Why have I done this?  Because I am not able to keep on top of the bugs 
reports, let alone the packaging upstream releases and the like to maintain 
this and other packages.  Also a lot of bugs are just upstream bugs and in 
most (all) cases it would be a lot better if the end user were talking 
directly to upstream.

Sure if another 5 people wanted to come and help with the bugs then I wouldn't 
have to do this, but there aren't 5 people helping, so the users reporting the 
bugs can help and forward the bug to the place where they will get the fastest 
response to their issues.

In a lot of cases the Debian maintain is on the upstream bug tracking list as 
well and will comment directly there when/ if things are being reported that 
are directly specific to the Debian package.

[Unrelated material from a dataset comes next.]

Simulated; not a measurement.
{"formula": "Na3Ca2MoO6", "space_group": "C2/m", "property": "magnetic ordering temperature, exchange couplings and magnons", "method": {"name": "r²SCAN+U (U = 2.7 eV on Mo) fit to collinear orders' energies, with a classical Monte Carlo", "program": "The DFT code and UppASD 6.0.2", "known_error": "On oxides and fluorides with a U it was mostly too low, and came within a quarter of the measured ordering temperature for 7 of 9 in our first test but only 1 of 11 in a second, where it gave 0.1 to 2 times the measured one, and it was far too high for a ferromagnetic iodide."}, "notes": ["The couplings are from the energies of collinear orders, with the relaxed crystal held. 10 runs were made, in cells of up to 24 atoms. The k-meshes have 30 to 32 points.", "They are fitted to E = −Σ J e·e over pairs of unit vectors, so a positive J favours parallel spins. There are 5 couplings, out to 7.4 Å, which take in those of longer bonds. They have as many terms as there are energies, so nothing tests the fit.", "The magnons are from linear spin-wave theory without anisotropy.", "The Curie–Weiss temperature is much rougher than an ordering temperature, and can have the wrong sign where couplings compete.", "A coupling's neighbours are the number of such pairs that an atom of its first site has, on average.", "With the same couplings, quantum spins S would have mean-field and Curie–Weiss temperatures (S + 1)/S times as large as these classical ones.", "With a U the couplings and magnons may still be too strong. Classical spins order too low, which can hide that in the temperature.", "The remaining notes are on the crystal's structure and ground state.", "The gap in r²SCAN+U may be too narrow, but a U on Mo or W can also open a gap in a crystal that is really a metal.", "r²SCAN+U can choose the wrong magnetic order, or give one to a crystal that really has none.", "A U can give moments to a compound with one d electron that really has none, as it does the metal SrVO₃, and VO₂, whose ions really pair."], "structure": {"cell": {"a": 5.689, "b": 9.881, "c": 5.72, "beta": 109.45}, "sites": [["Na", "2a", 0, 0, 0], ["Na", "4g", 0, 0.3333, 0], ["Ca", "4h", 0, 0.1698, 0.5], ["Mo", "2d", 0, 0.5, 0.5], ["O", "4i", 0.2864, 0, 0.7], ["O", "8j", 0.2216, 0.3519, 0.7167]], "relaxed_in": "r²SCAN+U (U = 2.7 eV on Mo)", "starting_structure": "a calculated one from the Alexandria database"}, "values": {"neel_temperature_K": 5.2, "mean_field_temperature_K": 7.8, "curie_weiss_temperature_K": -1.9, "model_keeps_the_order": true, "magnon_bandwidth_meV": 5.6, "fastest_magnon_speed_km_per_s": 2.6, "slowest_magnon_speed_km_per_s": 0.66, "mean_spins_with_what_they_induce_μB": {"Mo": 1.0}, "chief_couplings": [{"pair": "Mo–Mo", "distance_Å": 5.7, "neighbours": 4, "spins": "parallel", "J_meV": 0.19}, {"pair": "Mo–Mo", "distance_Å": 5.7, "neighbours": 2, "spins": "parallel", "J_meV": 0.0}, {"pair": "Mo–Mo", "distance_Å": 5.72, "neighbours": 2, "spins": "opposed", "J_meV": 0.02}, {"pair": "Mo–Mo", "distance_Å": 6.59, "neighbours": 2, "spins": "opposed", "J_meV": -0.6}, {"pair": "Mo–Mo", "distance_Å": 7.37, "neighbours": 4, "spins": "opposed", "J_meV": -0.02}]}, "ground_state": {"method": "r²SCAN+U", "program": "dft", "energy_above_hull_meV_per_atom": 2, "magnetic_order": "antiferromagnetic"}, "notes_on_the_results": {"notes": ["All of one atom's couplings add up to: Mo +2.03 meV. In such a sum each counts as positive where it favours this order. In the model, parallel spins lie 1.3 meV per spin above this order, with the structure held.", "In the model this order is stable against every small turn, so no spiral, canting or other order lies lower."]}, "run_times": {"this_property": ["r²SCAN+U single point, 6 runs (24 atoms, spin-polarised): from 19 s (30 k-points) to 33 s (32 k-points) on 4 vCPUs (Intel Xeon), summing to 2.5 min.", "r²SCAN+U single point, 4 runs (24 atoms, 32 k-points, spin-polarised): 10 to 11 s each on 16 vCPUs (Intel Xeon), summing to 42 s.", "UppASD, classical Heisenberg Monte Carlo temperature scan with the model's ground state and spin waves (2 spins and 14 couplings per cell, supercells of some thousands of spins): 17 s on 16 vCPUs (Intel Xeon).", "Together these used 26 vCPU-minutes."]}}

You don't need to run a different distribution to report a bug upstream.  
Upstream will happily take reports from any users and will respond to your 
issues. 

However if you report another upstream bug to the BTS, the Debian maintainer 
may not be in a position to forward the bug upstream for many days/ weeks/ 
months if at all.  So the end user doesn't get any feedback on their bug 
either.

Users don't need a 'bug-day' to forward bugs upstream.  Anyone can do that at 
any time and at any stage of the project.  I hope you are contributing with 
every post you are making here to debian-kde and also forwarding a bug 
upstream.  Takes me about 3-6 minutes per bug. Because that is what Debian is 
about.  Lots of people, like you, doing a little bit of work when they have 
some spare time.

So with your next spare 3 minutes, look at the BTS, check if a bug is still 
relevant, forward it upstream, and mark it as forwarded in the BTS.